**Task directions**
Can you retype every record below exactly as written?

**Saved entries**
========

Relaxed structures: TiTaV2Ge2

In TiTaV2Ge2, every V atom was replaced by Co, Nb or Mo. Each began in the structure of TiTaV2Ge2, and the atoms and the lattice relaxed within its symmetry.

TiTaV2Ge2 (P4mm), relaxed in LDA (VASP):
{"group": "P4mm", "cell": {"a": 3.527, "c": 7.003}, "sites": [["Ge", "1a", 0, 0, 0.374], ["Ge", "1b", 0.5, 0.5, 0.8969], ["Ta", "1b", 0.5, 0.5, 0.2703], ["Ti", "1a", 0, 0, 0.9988], ["V", "2c", 0, 0.5, 0.6356]]}

TiTaV2Ge2 (P4mm), relaxed in MS-B86bl (VASP):
{"group": "P4mm", "cell": {"a": 3.573, "c": 7.07}, "sites": [["Ge", "1a", 0, 0, 0.3742], ["Ge", "1b", 0.5, 0.5, 0.8964], ["Ta", "1b", 0.5, 0.5, 0.2699], ["Ti", "1a", 0, 0, 0.9997], ["V", "2c", 0, 0.5, 0.6355]]}

TiTaCo2Ge2 (P4mm), relaxed in PBEsol (our DFT code):
{"group": "P4mm", "cell": {"a": 3.651, "c": 6.165}, "sites": [["Co", "2c", 0, 0.5, 0.6367], ["Ge", "1a", 0, 0, 0.3874], ["Ge", "1b", 0.5, 0.5, 0.8831], ["Ta", "1b", 0.5, 0.5, 0.3111], ["Ti", "1a", 0, 0, 0.9562]]}

TiTaCo2Ge2 (P4mm), relaxed in MS-B86bl (VASP):
{"group": "P4mm", "cell": {"a": 3.663, "c": 6.185}, "sites": [["Co", "2c", 0, 0.5, 0.6363], ["Ge", "1a", 0, 0, 0.3906], ["Ge", "1b", 0.5, 0.5, 0.8801], ["Ta", "1b", 0.5, 0.5, 0.3092], ["Ti", "1a", 0, 0, 0.9586]]}

TiTaCo2Ge2 (P4mm), relaxed in LDA (SIESTA):
{"group": "P4mm", "cell": {"a": 3.633, "c": 6.104}, "sites": [["Co", "2c", 0, 0.5, 0.6366], ["Ge", "1a", 0, 0, 0.3841], ["Ge", "1b", 0.5, 0.5, 0.8861], ["Ta", "1b", 0.5, 0.5, 0.3147], ["Ti", "1a", 0, 0, 0.9531]]}

TiTaNb2Ge2 (P4mm), relaxed in PBEsol (our DFT code):
{"group": "P4mm", "cell": {"a": 3.721, "c": 7.22}, "sites": [["Ge", "1a", 0, 0, 0.3569], ["Ge", "1b", 0.5, 0.5, 0.9128], ["Nb", "2c", 0, 0.5, 0.6351], ["Ta", "1b", 0.5, 0.5, 0.2739], ["Ti", "1a", 0, 0, 0.9974]]}

TiTaNb2Ge2 (P4mm), relaxed in MS-B86bl (VASP):
{"group": "P4mm", "cell": {"a": 3.743, "c": 7.245}, "sites": [["Ge", "1a", 0, 0, 0.3583], ["Ge", "1b", 0.5, 0.5, 0.9121], ["Nb", "2c", 0, 0.5, 0.6349], ["Ta", "1b", 0.5, 0.5, 0.2733], ["Ti", "1a", 0, 0, 0.9977]]}

TiTaNb2Ge2 (P4mm), relaxed in LDA (SIESTA):
{"group": "P4mm", "cell": {"a": 3.698, "c": 7.187}, "sites": [["Ge", "1a", 0, 0, 0.3553], ["Ge", "1b", 0.5, 0.5, 0.9143], ["Nb", "2c", 0, 0.5, 0.6353], ["Ta", "1b", 0.5, 0.5, 0.274], ["Ti", "1a", 0, 0, 0.9969]]}

TiTaMo2Ge2 (P4mm), unstable to distortion according to a learned potential, relaxed in PBEsol (our DFT code):
{"group": "P4mm", "cell": {"a": 3.673, "c": 7.024}, "sites": [["Ge", "1a", 0, 0, 0.3541], ["Ge", "1b", 0.5, 0.5, 0.9156], ["Mo", "2c", 0, 0.5, 0.6364], ["Ta", "1b", 0.5, 0.5, 0.2852], ["Ti", "1a", 0, 0, 0.9834]]}

TiTaMo2Ge2 (P4mm), unstable to distortion according to a learned potential, relaxed in LDA (VASP):
{"group": "P4mm", "cell": {"a": 3.652, "c": 7.001}, "sites": [["Ge", "1a", 0, 0, 0.3526], ["Ge", "1b", 0.5, 0.5, 0.917], ["Mo", "2c", 0, 0.5, 0.6367], ["Ta", "1b", 0.5, 0.5, 0.2857], ["Ti", "1a", 0, 0, 0.9825]]}

TiTaMo2Ge2 (P4mm), unstable to distortion according to a learned potential, relaxed in MS-B86bl (VASP):
{"group": "P4mm", "cell": {"a": 3.696, "c": 7.045}, "sites": [["Ge", "1a", 0, 0, 0.3555], ["Ge", "1b", 0.5, 0.5, 0.9148], ["Mo", "2c", 0, 0.5, 0.636], ["Ta", "1b", 0.5, 0.5, 0.2843], ["Ti", "1a", 0, 0, 0.9847]]}

TiTaMo2Ge2 (P4mm), unstable to distortion according to a learned potential, relaxed in HSE06 (our DFT code):
{"group": "P4mm", "cell": {"a": 3.686, "c": 7.032}, "sites": [["Ge", "1a", 0, 0, 0.3564], ["Ge", "1b", 0.5, 0.5, 0.9134], ["Mo", "2c", 0, 0.5, 0.6362], ["Ta", "1b", 0.5, 0.5, 0.2821], ["Ti", "1a", 0, 0, 0.9868]]}

TiTaCo2Ge2 (P4mm), held on the lattice of TiTaV2Ge2, spin-polarized, relaxed in r2SCAN (our DFT code):
{"group": "P4mm", "cell": {"a": 3.574, "c": 7.069}, "sites": [["Co", "2c", 0, 0.5, 0.638], ["Ge", "1a", 0, 0, 0.3892], ["Ge", "1b", 0.5, 0.5, 0.8836], ["Ta", "1b", 0.5, 0.5, 0.2651], ["Ti", "1a", 0, 0, 0.9972]]}

TiTaCo2Ge2 (P4mm), held on the lattice of TiTaV2Ge2, spin-polarized, relaxed in PBEsol (our DFT code):
{"group": "P4mm", "cell": {"a": 3.55, "c": 7.028}, "sites": [["Co", "2c", 0, 0.5, 0.6367], ["Ge", "1a", 0, 0, 0.4023], ["Ge", "1b", 0.5, 0.5, 0.8707], ["Ta", "1b", 0.5, 0.5, 0.2849], ["Ti", "1a", 0, 0, 0.9798]]}

TiTaCo2Ge2 (P4mm), held on the lattice of TiTaV2Ge2, spin-polarized, relaxed in MS-B86bl (VASP):
{"group": "P4mm", "cell": {"a": 3.573, "c": 7.07}, "sites": [["Co", "2c", 0, 0.5, 0.6384], ["Ge", "1a", 0, 0, 0.3916], ["Ge", "1b", 0.5, 0.5, 0.8811], ["Ta", "1b", 0.5, 0.5, 0.2631], ["Ti", "1a", 0, 0, 0.9986]]}

TiTaCo2Ge2 (P4mm), held on the lattice of TiTaV2Ge2, spin-polarized, relaxed in LDA (SIESTA):
{"group": "P4mm", "cell": {"a": 3.526, "c": 6.985}, "sites": [["Co", "2c", 0, 0.5, 0.6363], ["Ge", "1a", 0, 0, 0.4011], ["Ge", "1b", 0.5, 0.5, 0.8719], ["Ta", "1b", 0.5, 0.5, 0.2853], ["Ti", "1a", 0, 0, 0.9803]]}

========

**Result below**
Relaxed structures: TiTaV2Ge2

In TiTaV2Ge2, every V atom was replaced by Co, Nb or Mo. Each began in the structure of TiTaV2Ge2, and the atoms and the lattice relaxed within its symmetry.

TiTaV2Ge2 (P4mm), relaxed in LDA (VASP):
{"group": "P4mm", "cell": {"a": 3.527, "c": 7.003}, "sites": [["Ge", "1a", 0, 0, 0.374], ["Ge", "1b", 0.5, 0.5, 0.8969], ["Ta", "1b", 0.5, 0.5, 0.2703], ["Ti", "1a", 0, 0, 0.9988], ["V", "2c", 0, 0.5, 0.6356]]}

TiTaV2Ge2 (P4mm), relaxed in MS-B86bl (VASP):
{"group": "P4mm", "cell": {"a": 3.573, "c": 7.07}, "sites": [["Ge", "1a", 0, 0, 0.3742], ["Ge", "1b", 0.5, 0.5, 0.8964], ["Ta", "1b", 0.5, 0.5, 0.2699], ["Ti", "1a", 0, 0, 0.9997], ["V", "2c", 0, 0.5, 0.6355]]}

TiTaCo2Ge2 (P4mm), relaxed in PBEsol (our DFT code):
{"group": "P4mm", "cell": {"a": 3.651, "c": 6.165}, "sites": [["Co", "2c", 0, 0.5, 0.6367], ["Ge", "1a", 0, 0, 0.3874], ["Ge", "1b", 0.5, 0.5, 0.8831], ["Ta", "1b", 0.5, 0.5, 0.3111], ["Ti", "1a", 0, 0, 0.9562]]}

TiTaCo2Ge2 (P4mm), relaxed in MS-B86bl (VASP):
{"group": "P4mm", "cell": {"a": 3.663, "c": 6.185}, "sites": [["Co", "2c", 0, 0.5, 0.6363], ["Ge", "1a", 0, 0, 0.3906], ["Ge", "1b", 0.5, 0.5, 0.8801], ["Ta", "1b", 0.5, 0.5, 0.3092], ["Ti", "1a", 0, 0, 0.9586]]}

TiTaCo2Ge2 (P4mm), relaxed in LDA (SIESTA):
{"group": "P4mm", "cell": {"a": 3.633, "c": 6.104}, "sites": [["Co", "2c", 0, 0.5, 0.6366], ["Ge", "1a", 0, 0, 0.3841], ["Ge", "1b", 0.5, 0.5, 0.8861], ["Ta", "1b", 0.5, 0.5, 0.3147], ["Ti", "1a", 0, 0, 0.9531]]}

TiTaNb2Ge2 (P4mm), relaxed in PBEsol (our DFT code):
{"group": "P4mm", "cell": {"a": 3.721, "c": 7.22}, "sites": [["Ge", "1a", 0, 0, 0.3569], ["Ge", "1b", 0.5, 0.5, 0.9128], ["Nb", "2c", 0, 0.5, 0.6351], ["Ta", "1b", 0.5, 0.5, 0.2739], ["Ti", "1a", 0, 0, 0.9974]]}

TiTaNb2Ge2 (P4mm), relaxed in MS-B86bl (VASP):
{"group": "P4mm", "cell": {"a": 3.743, "c": 7.245}, "sites": [["Ge", "1a", 0, 0, 0.3583], ["Ge", "1b", 0.5, 0.5, 0.9121], ["Nb", "2c", 0, 0.5, 0.6349], ["Ta", "1b", 0.5, 0.5, 0.2733], ["Ti", "1a", 0, 0, 0.9977]]}

TiTaNb2Ge2 (P4mm), relaxed in LDA (SIESTA):
{"group": "P4mm", "cell": {"a": 3.698, "c": 7.187}, "sites": [["Ge", "1a", 0, 0, 0.3553], ["Ge", "1b", 0.5, 0.5, 0.9143], ["Nb", "2c", 0, 0.5, 0.6353], ["Ta", "1b", 0.5, 0.5, 0.274], ["Ti", "1a", 0, 0, 0.9969]]}

TiTaMo2Ge2 (P4mm), unstable to distortion according to a learned potential, relaxed in PBEsol (our DFT code):
{"group": "P4mm", "cell": {"a": 3.673, "c": 7.024}, "sites": [["Ge", "1a", 0, 0, 0.3541], ["Ge", "1b", 0.5, 0.5, 0.9156], ["Mo", "2c", 0, 0.5, 0.6364], ["Ta", "1b", 0.5, 0.5, 0.2852], ["Ti", "1a", 0, 0, 0.9834]]}

TiTaMo2Ge2 (P4mm), unstable to distortion according to a learned potential, relaxed in LDA (VASP):
{"group": "P4mm", "cell": {"a": 3.652, "c": 7.001}, "sites": [["Ge", "1a", 0, 0, 0.3526], ["Ge", "1b", 0.5, 0.5, 0.917], ["Mo", "2c", 0, 0.5, 0.6367], ["Ta", "1b", 0.5, 0.5, 0.2857], ["Ti", "1a", 0, 0, 0.9825]]}

TiTaMo2Ge2 (P4mm), unstable to distortion according to a learned potential, relaxed in MS-B86bl (VASP):
{"group": "P4mm", "cell": {"a": 3.696, "c": 7.045}, "sites": [["Ge", "1a", 0, 0, 0.3555], ["Ge", "1b", 0.5, 0.5, 0.9148], ["Mo", "2c", 0, 0.5, 0.636], ["Ta", "1b", 0.5, 0.5, 0.2843], ["Ti", "1a", 0, 0, 0.9847]]}

TiTaMo2Ge2 (P4mm), unstable to distortion according to a learned potential, relaxed in HSE06 (our DFT code):
{"group": "P4mm", "cell": {"a": 3.686, "c": 7.032}, "sites": [["Ge", "1a", 0, 0, 0.3564], ["Ge", "1b", 0.5, 0.5, 0.9134], ["Mo", "2c", 0, 0.5, 0.6362], ["Ta", "1b", 0.5, 0.5, 0.2821], ["Ti", "1a", 0, 0, 0.9868]]}

TiTaCo2Ge2 (P4mm), held on the lattice of TiTaV2Ge2, spin-polarized, relaxed in r2SCAN (our DFT code):
{"group": "P4mm", "cell": {"a": 3.574, "c": 7.069}, "sites": [["Co", "2c", 0, 0.5, 0.638], ["Ge", "1a", 0, 0, 0.3892], ["Ge", "1b", 0.5, 0.5, 0.8836], ["Ta", "1b", 0.5, 0.5, 0.2651], ["Ti", "1a", 0, 0, 0.9972]]}

TiTaCo2Ge2 (P4mm), held on the lattice of TiTaV2Ge2, spin-polarized, relaxed in PBEsol (our DFT code):
{"group": "P4mm", "cell": {"a": 3.55, "c": 7.028}, "sites": [["Co", "2c", 0, 0.5, 0.6367], ["Ge", "1a", 0, 0, 0.4023], ["Ge", "1b", 0.5, 0.5, 0.8707], ["Ta", "1b", 0.5, 0.5, 0.2849], ["Ti", "1a", 0, 0, 0.9798]]}

TiTaCo2Ge2 (P4mm), held on the lattice of TiTaV2Ge2, spin-polarized, relaxed in MS-B86bl (VASP):
{"group": "P4mm", "cell": {"a": 3.573, "c": 7.07}, "sites": [["Co", "2c", 0, 0.5, 0.6384], ["Ge", "1a", 0, 0, 0.3916], ["Ge", "1b", 0.5, 0.5, 0.8811], ["Ta", "1b", 0.5, 0.5, 0.2631], ["Ti", "1a", 0, 0, 0.9986]]}

TiTaCo2Ge2 (P4mm), held on the lattice of TiTaV2Ge2, spin-polarized, relaxed in LDA (SIESTA):
{"group": "P4mm", "cell": {"a": 3.526, "c": 6.985}, "sites": [["Co", "2c", 0, 0.5, 0.6363], ["Ge", "1a", 0, 0, 0.4011], ["Ge", "1b", 0.5, 0.5, 0.8719], ["Ta", "1b", 0.5, 0.5, 0.2853], ["Ti", "1a", 0, 0, 0.9803]]}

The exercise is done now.